Lewis, who marched with the late Dr. Martin Luther King Jr., told the Judiciary Committee that the measure is still needed because while tactics such as subjecting African-Americans to poll taxes or tests may have changed since the 1960s, "there is not a change in will."

However, Michael Carvin, a lawyer who represented George W. Bush in the 2000 presidential vote recount in Florida, said the ability under Section 2 of the act to challenge voting discrimination in court meant there was no need for preclearance.

Carvin's view was with met with skepticism by others who testified Wednesday. Luz Urbaez Weinberg, a Republican city commissioner in Aventura, Fla., said, "Section 5 has no peer. I can't emphasize that enough."

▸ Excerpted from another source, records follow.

| Tl1 | -0.207 -0.003 0.095 | 0.101 -0.017 -0.008 | -0.177 -0.177 0.027 | 0.004 -0.006 -0.006 | 0.000 0.002 -0.002 |
| Tl2 | -0.339 -0.139 -0.098 | 0.130 -0.098 0.053 | -0.081 -0.151 0.021 | 0.007 0.008 0.045 | -0.005 0.002 -0.014 |
| Tl3 | -0.068 -0.091 -0.074 | -0.092 -0.046 -0.109 | -0.162 0.025 -0.135 | 0.006 -0.011 0.011 | 0.006 -0.028 0.017 |
| Tl4 | 0.016 0.035 -0.001 | 0.247 0.186 -0.054 | 0.056 0.044 -0.079 | 0.001 -0.001 -0.004 | 0.001 0.000 -0.003 |
| Tl5 | 0.066 -0.020 -0.023 | -0.188 0.048 0.008 | 0.049 0.099 0.076 | 0.001 0.000 0.001 | 0.004 0.000 0.009 |
| Tl6 | 0.156 -0.010 0.105 | 0.235 -0.063 0.014 | -0.060 -0.179 0.051 | 0.000 -0.006 -0.019 | -0.003 0.006 -0.047 |
| Hg1 | -0.007 -0.001 0.013 | 0.015 0.001 0.036 | 0.056 0.088 -0.083 | 0.000 0.000 -0.001 | 0.002 0.001 0.000 |
| Hg2 | 0.011 -0.059 -0.012 | -0.247 0.012 -0.077 | -0.164 0.144 -0.104 | 0.002 0.000 0.005 | 0.005 0.008 0.034 |
| Hg3 | 0.295 0.219 0.050 | 0.167 0.021 0.050 | -0.078 -0.163 0.000 | 0.000 0.000 -0.005 | 0.000 0.000 -0.004 |
| Hg4 | 0.011 0.079 0.075 | 0.014 0.106 -0.174 | 0.072 0.055 -0.114 | 0.000 0.000 0.000 | -0.003 0.004 0.005 |
| Hg5 | -0.006 -0.049 -0.038 | -0.208 0.144 0.152 | 0.197 0.159 0.036 | 0.000 0.002 -0.003 | 0.000 -0.002 0.003 |
| Hg6 | 0.115 -0.028 -0.059 | 0.105 0.057 0.127 | 0.017 0.103 0.107 | 0.000 0.000 -0.001 | 0.000 -0.001 0.001 |
| Hg7 | 0.076 0.064 -0.031 | -0.087 -0.022 -0.051 | -0.013 -0.066 0.002 | -0.002 0.003 -0.005 | 0.000 0.001 -0.004 |
| Au1 | 0.206 0.127 0.161 | 0.012 -0.154 0.030 | -0.081 -0.037 -0.118 | 0.001 0.000 -0.002 | 0.001 -0.001 -0.003 |
| Au2 | 0.082 0.070 -0.063 | 0.092 0.065 0.106 | 0.053 0.012 0.159 | 0.000 0.000 0.000 | 0.000 0.000 0.000 |
| Au3 | 0.116 0.067 -0.016 | 0.059 -0.060 -0.089 | 0.035 -0.004 0.062 | 0.000 0.000 0.001 | 0.001 0.001 0.001 |
| Au4 | 0.072 0.082 0.010 | -0.142 0.126 0.092 | 0.126 -0.002 -0.044 | 0.000 0.000 0.000 | 0.000 0.000 0.000 |
| Au5 | 0.123 0.052 0.117 | 0.100 -0.099 0.043 | 0.009 0.051 0.066 | 0.000 0.000 0.000 | -0.001 0.000 0.002 |
| Au6 | -0.028 0.015 0.117 | -0.186 -0.005 0.040 | 0.193 0.219 -0.056 | 0.000 0.000 0.000 | 0.000 0.000 0.000 |
| Au7 | -0.062 0.000 -0.087 | -0.275 0.042 -0.103 | 0.406 0.058 0.168 | 0.000 0.000 0.000 | 0.000 -0.001 0.000 |
| F1 | 0.069 -0.062 0.030 | 0.073 -0.033 -0.011 | -0.019 -0.066 0.000 | 0.003 -0.001 0.016 | -0.016 -0.007 0.009 |
| F2 | 0.003 -0.028 -0.014 | -0.044 0.014 0.020 | 0.020 0.039 0.008 | -0.002 -0.008 0.014 | -0.002 0.005 -0.012 |
| F3 | -0.056 -0.063 -0.031 | -0.013 -0.002 0.006 | -0.013 0.037 -0.034 | -0.100 0.074 -0.016 | -0.425 0.349 -0.056 |
| F4 | -0.003 0.008 0.007 | -0.050 -0.062 -0.048 | -0.068 -0.032 -0.021 | 0.052 -0.027 0.002 | 0.358 -0.198 0.063 |
| F5 | -0.019 0.007 0.018 | -0.011 0.039 -0.057 | 0.033 0.039 -0.040 | 0.000 0.002 -0.001 | 0.006 -0.006 -0.027 |
| F6 | 0.000 -0.014 -0.011 | -0.031 0.022 0.017 | 0.001 0.038 0.019 | 0.003 0.003 -0.005 | 0.002 0.005 -0.014 |
| F7 | 0.062 0.104 0.049 | 0.052 -0.008 0.011 | -0.030 -0.042 0.017 | 0.001 -0.008 0.048 | 0.026 -0.037 0.167 |
| F8 | 0.025 -0.006 -0.017 | -0.032 -0.002 0.042 | -0.012 0.025 0.020 | 0.001 0.000 0.002 | -0.002 0.000 -0.004 |
| F9 | -0.036 -0.047 0.011 | 0.038 -0.001 -0.001 | -0.014 -0.051 -0.004 | -0.008 0.003 0.015 | -0.001 0.003 0.012 |
| F10 | 0.007 -0.014 -0.004 | -0.047 0.003 0.033 | 0.038 0.048 0.016 | -0.001 -0.002 0.002 | 0.002 0.003 -0.004 |
| F11 | -0.004 0.010 -0.009 | -0.018 -0.011 0.011 | 0.002 -0.013 -0.037 | 0.000 -0.002 0.004 | -0.001 -0.002 0.002 |
| F12 | -0.077 -0.083 -0.028 | 0.040 -0.005 0.005 | -0.022 -0.044 0.004 | 0.182 0.134 0.352 | -0.030 -0.021 -0.054 |
| F13 | -0.073 -0.033 0.042 | 0.036 -0.022 0.007 | -0.016 -0.042 -0.016 | -0.001 -0.004 0.008 | 0.004 -0.004 0.016 |
| F14 | 0.070 -0.002 0.033 | 0.077 -0.018 0.044 | -0.021 -0.061 0.020 | 0.000 0.015 0.015 | 0.007 0.001 0.009 |
| F15 | 0.044 -0.064 0.032 | -0.005 -0.014 0.004 | -0.062 0.023 -0.034 | -0.037 -0.031 0.024 | -0.233 -0.190 0.169 |
| F16 | -0.006 -0.046 0.002 | -0.060 -0.004 -0.028 | -0.042 0.009 -0.025 | -0.020 -0.041 -0.051 | -0.103 -0.200 -0.255 |
| F17 | 0.028 0.005 -0.014 | 0.014 0.039 0.012 | 0.005 0.031 0.021 | -0.001 -0.001 0.001 | 0.001 0.001 -0.004 |
| F18 | -0.048 0.019 -0.045 | 0.030 -0.017 0.013 | -0.032 -0.045 -0.014 | -0.001 -0.005 0.009 | -0.006 0.001 0.014 |
| F19 | 0.007 -0.016 -0.001 | -0.055 0.002 -0.006 | -0.023 0.026 -0.005 | -0.002 0.003 -0.001 | 0.015 -0.023 -0.030 |
| F20 | 0.006 -0.003 0.000 | -0.026 -0.012 -0.024 | 0.006 0.035 0.034 | -0.009 -0.001 -0.004 | -0.020 -0.006 -0.015 |
| F21 | -0.090 -0.084 -0.035 | 0.027 -0.017 -0.004 | -0.018 -0.051 0.013 | -0.244 -0.089 0.163 | 0.043 0.015 -0.029 |
| F22 | -0.119 -0.067 -0.103 | 0.056 -0.014 0.043 | -0.019 -0.041 0.004 | 0.161 -0.293 0.060 | -0.030 0.056 -0.015 |
| F23 | -0.004 -0.013 -0.010 | -0.051 0.008 0.003 | -0.031 0.019 -0.018 | 0.005 0.001 -0.001 | 0.016 0.002 -0.011 |
| F24 | -0.098 -0.026 -0.021 | 0.031 -0.014 0.018 | -0.028 -0.008 0.025 | 0.269 0.139 -0.198 | -0.055 -0.029 0.039 |
| F25 | -0.014 0.031 0.028 | -0.002 0.040 -0.041 | 0.036 0.008 -0.032 | 0.001 0.000 0.002 | -0.001 -0.005 0.002 |
| F26 | -0.012 -0.036 -0.021 | -0.034 -0.010 -0.028 | -0.017 0.002 -0.028 | 0.031 0.034 -0.058 | 0.125 0.149 -0.256 |
| F27 | -0.003 -0.007 -0.008 | 0.049 0.018 -0.001 | 0.030 0.041 -0.013 | -0.003 0.001 0.009 | 0.000 0.000 0.001 |
| F28 | -0.133 0.061 -0.074 | 0.056 -0.074 0.033 | -0.002 -0.045 -0.001 | -0.161 -0.277 -0.430 | 0.032 0.054 0.084 |
| F29 | -0.095 0.013 0.088 | 0.029 -0.058 -0.048 | -0.049 -0.065 -0.002 | -0.221 0.294 -0.118 | 0.052 -0.071 0.031 |
| F30 | -0.046 -0.010 -0.004 | 0.042 -0.015 -0.017 | -0.037 -0.049 -0.005 | -0.005 0.036 0.018 | 0.000 0.011 0.003 |
| F31 | -0.056 0.004 -0.039 | -0.001 -0.041 -0.018 | -0.040 -0.033 -0.002 | 0.028 0.031 0.024 | 0.153 0.207 0.192 |
| F32 | -0.042 -0.033 -0.001 | 0.046 0.006 -0.058 | -0.037 -0.046 0.012 | 0.006 -0.012 0.015 | 0.006 -0.005 0.008 |

The lowest mode of ordering F1-27 (P1), at 19 cm⁻¹ (A). Its kinetic energy and motion: Tl 26%, F 20%, Au 19%. The arrows give the atoms' displacements, much enlarged and seen along two edges of the cell. Those under 15% of the largest are left out.

The highest mode of ordering F1-27 (P1), at 444 cm⁻¹ (A). Its kinetic energy and motion: F 99%; stretches Tl–F. The arrows give the atoms' displacements, much enlarged and seen along two edges of the cell. Those under 15% of the largest are left out.

### Convergence and error bars

To test the settings, a mode was frozen in, by 0.03 Å for the atom that moves most, in both senses. The table has its normal coordinate Q in Å √amu, and the returned forces projected on it, in eV/(Å √amu). The frequency is 521.47 times the root of (F₋ − F₊)/2Q.

| Mode | k-mesh | Cutoff (eV) | Q | F₊ | F₋ | cm⁻¹ |
| --- | --- | --- | --- | --- | --- | --- |
| 19 cm⁻¹ (A) | 5×4×3 | 500 | 0.76220 | -0.001001 | 0.001048 | 19.12 |
| 19 cm⁻¹ (A) | 8×5×4 | 500 | 0.76220 | -0.001032 | 0.001040 | 19.22 |
| 19 cm⁻¹ (A) | 5×4×3 | 650 | 0.76220 | -0.001025 | 0.001037 | 19.18 |
| 444 cm⁻¹ (A) | 5×4×3 | 500 | 0.23657 | -0.178637 | 0.164136 | 443.86 |
| 444 cm⁻¹ (A) | 8×5×4 | 500 | 0.23657 | -0.178716 | 0.164060 | 443.86 |
| 444 cm⁻¹ (A) | 5×4×3 | 650 | 0.23657 | -0.178428 | 0.164503 | 443.96 |

So the mode at 19 cm⁻¹ (A) moves by 0.10 for the finer mesh, 0.06 for the higher cutoff, 0.07 for freezing the mode in place of single atoms and 0.12 for the noise in the force constants, which add in quadrature to ±0.2 cm⁻¹.

So the mode at 444 cm⁻¹ (A) moves by 0.00 for the finer mesh, 0.10 for the higher cutoff, 0.29 for freezing the mode in place of single atoms and 0.02 for the noise in the force constants, which add in quadrature to ±0.4 cm⁻¹.

The error bars are numerical, and rounded up. They leave out the functional's own error, which is usually the larger, and all effects of temperature.

### Against the learned potential

The search kept no frequencies for this cell, so they can't be compared.

```
Our DFT code, r²SCAN+rVV10, a relaxation of the cell and the atoms: 64 atoms (P1 at rest), 5×4×3 k-points, 500 eV, 36 s on one NVIDIA H100 GPU
Our DFT code, r²SCAN+rVV10, the forces and stress at rest: 64 atoms (P1 at rest), 5×4×3 k-points, 500 eV, 9 s on one NVIDIA H100 GPU
Our DFT code, r²SCAN+rVV10, the forces of a displaced cell: 64 atoms (P1 at rest), 5×4×3 k-points, 500 eV, 9 s (median of 384 runs) on one NVIDIA H100 GPU
Our DFT code, r²SCAN+rVV10, the forces of a frozen mode: 64 atoms (P1 at rest), 5×4×3 k-points, 500 eV, 9 s (median of 4 runs) on one NVIDIA H100 GPU
Our DFT code, r²SCAN+rVV10, the forces of a frozen mode: 64 atoms (P1 at rest), 8×5×4 k-points, 500 eV, 18 s (median of 4 runs) on one NVIDIA H100 GPU
Our DFT code, r²SCAN+rVV10, the forces of a frozen mode: 64 atoms (P1 at rest), 5×4×3 k-points, 650 eV, 12 s (median of 4 runs) on one NVIDIA H100 GPU
```

### Limits

Only Γ was calculated, so these modes say nothing of distortions that enlarge the cell. They are harmonic, at 0 K.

Rep. Jim Sensenbrenner, R-Wis., who chaired the House Judiciary Committee when he helped write the Voting Rights Act's 2006 reauthorization, chastised the Supreme Court for citing record African-American and Hispanic voter turnout in last year's presidential election as evidence that the Section 4 formula is outdated.

"I did not expect my career to include a third reauthorization of the Voting Rights Act, but I believe it is a necessary challenge," Sensenbrenner said in written testimony. "Voter discrimination still exists, and our progress towards equality should not be mistaken for a final victory."

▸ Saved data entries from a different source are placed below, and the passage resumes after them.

Ag1 0.00181 0.00088 -0.00181
Ag2 -0.00022 -0.00089 0.00064
Ag3 -0.00015 -0.00030 0.00000
Ag4 0.00021 -0.00057 0.00325
Ag5 -0.01575 0.03591 -0.00233
Ag6 0.00265 0.00141 0.00152
Ag7 -0.00599 -0.00443 0.00025
Ag8 -0.00075 -0.00292 -0.00049

Ag5 moved by -0.00177 -0.00255 0.01468
B1 0.00472 -0.00330 -0.01357
B2 0.01360 0.01861 0.01686
B3 -0.00641 0.00092 -0.01147
B4 -0.01209 -0.01777 0.02315
O1 -0.00099 0.00149 0.00486
O2 -0.00145 0.00183 0.04850
F1 0.00164 0.00684 0.00420
F2 -0.00013 0.00168 0.00048
F3 -0.00151 -0.00819 0.00431
F4 0.00404 -0.00396 0.00262
F5 0.00089 0.00152 0.00044
F6 0.00089 -0.00066 -0.00521
F7 0.00222 -0.00404 -0.01023
F8 0.00140 0.00055 0.00934
F9 -0.00284 0.00544 -0.01195
F10 0.00134 -0.00077 0.00833
F11 -0.00531 -0.00239 0.00660
F12 -0.01138 0.00076 -0.00502
F13 0.00479 -0.00448 0.00425
F14 0.00826 0.00052 -0.00753
F15 -0.01235 -0.00466 0.04915
F16 -0.00103 -0.00066 -0.00395
Ag1 -0.00540 0.00405 0.00173
Ag2 0.00297 0.00158 0.00692
Ag3 -0.00140 -0.00095 0.00278
Ag4 0.00332 -0.00484 0.00699
Ag5 0.01482 0.01493 -0.13355
Ag6 0.00245 0.00129 0.00300
Ag7 -0.00279 -0.00371 -0.00483
Ag8 -0.00230 -0.00162 0.00278

Ag5 moved by 0.00177 0.00255 -0.01468
B1 -0.00251 0.00775 0.01575
B2 -0.00900 -0.01915 -0.01765
B3 0.00190 -0.00013 0.01236
B4 0.00983 0.01323 -0.02493
O1 -0.00321 -0.00044 -0.00863
O2 0.00536 -0.00237 -0.04016
F1 -0.00176 0.00040 0.00226
F2 0.00068 0.00508 -0.00764
F3 0.00092 0.00135 0.00297
F4 -0.00378 -0.00350 -0.00889
F5 0.00055 -0.00047 -0.00081
F6 -0.00035 0.00177 0.00381
F7 0.00183 0.00548 0.00504
F8 0.00183 -0.00288 -0.00152
F9 -0.00042 -0.00317 0.00408
F10 -0.00555 -0.00069 -0.00316
F11 -0.00084 0.00324 -0.00408
F12 -0.00063 0.00384 0.00258
F13 0.00732 -0.00008 -0.00179
F14 -0.00214 -0.00113 0.00498
F15 0.01301 0.00380 -0.05254
F16 -0.00039 -0.00041 0.00425
Ag1 0.00502 -0.00203 -0.00388
Ag2 -0.00256 -0.00370 -0.00480
Ag3 0.00141 0.00096 -0.00275
Ag4 -0.00338 0.00494 -0.00704
Ag5 -0.01353 -0.01195 0.13250
Ag6 0.00013 0.00195 -0.00411
Ag7 0.00021 0.00044 0.00587
Ag8 0.00003 -0.00213 -0.00210

Ag6 moved by 0.01500 0.00000 -0.00002
B1 0.00279 0.00981 0.00628
B2 0.00534 -0.01542 0.00399
B3 -0.00108 0.00656 -0.00210
B4 0.02732 -0.00664 0.00263
O1 -0.00400 -0.00312 -0.00245
O2 -0.00247 0.00339 0.00161
F1 -0.00491 0.00337 0.00219
F2 0.00171 0.00251 -0.00418
F3 0.00176 -0.00404 -0.00179
F4 0.00124 -0.00639 0.00133
F5 0.00073 0.00110 -0.00008
F6 -0.00005 -0.00044 0.00030
F7 0.00166 0.00174 -0.00311
F8 0.00027 -0.00164 0.00227
F9 -0.00114 0.00141 -0.01203
F10 -0.00258 -0.00154 0.00329
F11 -0.00166 -0.00090 0.00015
F12 -0.00794 0.00269 -0.00232
F13 0.00632 -0.00285 0.00172
F14 0.00209 0.00561 0.00144
F15 -0.00086 -0.00033 0.00041
F16 0.00058 0.00077 0.00651
Ag1 -0.00084 0.00108 -0.00150
Ag2 0.00215 -0.00207 0.00174
Ag3 -0.00064 -0.00060 -0.00132
Ag4 0.00049 0.00065 0.00152
Ag5 0.00198 0.00079 0.00071
Ag6 -0.02909 0.00236 -0.00579
Ag7 -0.00042 -0.00223 -0.00169
Ag8 0.00121 0.00438 0.00024

Ag6 moved by -0.01500 0.00000 0.00002
B1 -0.00062 -0.00530 -0.00408
B2 -0.00074 0.01484 -0.00487
B3 -0.00340 -0.00583 0.00307
B4 -0.02952 0.00239 -0.00495
O1 -0.00017 0.00412 -0.00138
O2 0.00655 -0.00453 0.00225
F1 0.00481 0.00392 0.00417
F2 -0.00111 0.00437 -0.00315
F3 -0.00235 -0.00296 0.00891
F4 -0.00115 -0.00095 -0.00792
F5 0.00071 -0.00005 -0.00022
F6 0.00060 0.00154 -0.00172
F7 0.00236 -0.00033 -0.00211
F8 0.00296 -0.00062 0.00557
F9 -0.00274 0.00095 0.00452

Several lawmakers have questioned whether Congress is up to the challenge of fixing Section 4, given the hyper-partisan atmosphere on Capitol Hill.

Sensenbrenner said lawmakers didn't have a choice, given the Supreme Court's action.

"This is going to be a much more difficult thing to do than the reauthorization in 2006," he said after testifying. "I feel that we have to take the time to do it right, because if we don't do it right the court either strikes it down again or Congress will not reauthorize it. That will be the last chance we get."